BERLIN. The dispute about plans to turn Schacht Konrad, a former iron ore mine near Salzgitter, into a final storage for nuclear waste, is sharpening. The conservative CDU-CSU opposition parties failed with a parliamentary motion to start storage as soon as possible, the Greens accused the Lower Saxony state government of refusing a final storage solution.

Greens deputy Marianne Tritz said in the Bundestag that Lower Saxony was making a lot of noise about Schacht Konrad, but didn't follow up its words with deeds. Although litigation papers against the planning procedure for Konrad had been filed a year and a half ago, there had been no response yet from the state government. "Anyone refusing a solution of the final storage problem like this should be careful about accusing others of procrastination," said Tritz.

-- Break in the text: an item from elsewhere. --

Computed values

a free-standing (-101) film of 8 cation layers cut from monoclinic (P21/c) HfO2 (with 3 × (O replaced by NH) on each face per 35 Å² cell) was studied in HSE06 on r²SCAN+rVV10 geometries (remark: not checked against measurements; sensitive to the arrangement of H; the k-mesh can miss a band edge), where its electron affinity (from the bulk band edge, mean of both faces) equals 0.41 eV.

The CDU/CSU had initiated the debate. It accused the federal government of procrastination in the nuclear disposal policy and demanded a change of course. Instead of the current single-storage strategy - which would rule out Schacht Konrad - two final storages should again be planned, they demanded. To that end, the exploration of the Gorleben salt deposit should resume. Schacht Konrad should be expanded without further delay to take in medium and low radioactive wastes, as soon as a first-instance court judgement was passed in the cuirrent cases.

The CDU energy expert, Kurt-Dieter Grill, said "The disposal policy of the government is expensive, senseless, wrong and offloads the responsibility on coming generations." The government parties rejected the motion and declared that it would stay with the single-storage concept. It again kept open the time schedule for further procedures.

Wilhelm Schmidt, Social Democrat deputy from Salzgitter, said, "Resistance against Schacht Konrad will continue." One of the issues, he said, was location interests of the region. Schmidt also demanded a serious danger analysis for the former salt mine Asse II near Wolfenbüttel. There needed to be a check, he said, whether the 1,300 containing medium radioactive waste could stay in the former mine.

Anti-nuclear activists allege that for years eleven cubic metres of brine have been seeping into the Asse II pit every day, endangering the barrels. If the radioactive waste comes into contact with water or the brine, the barrels would rust, they argue, allowing radioactivity to enter the ground water.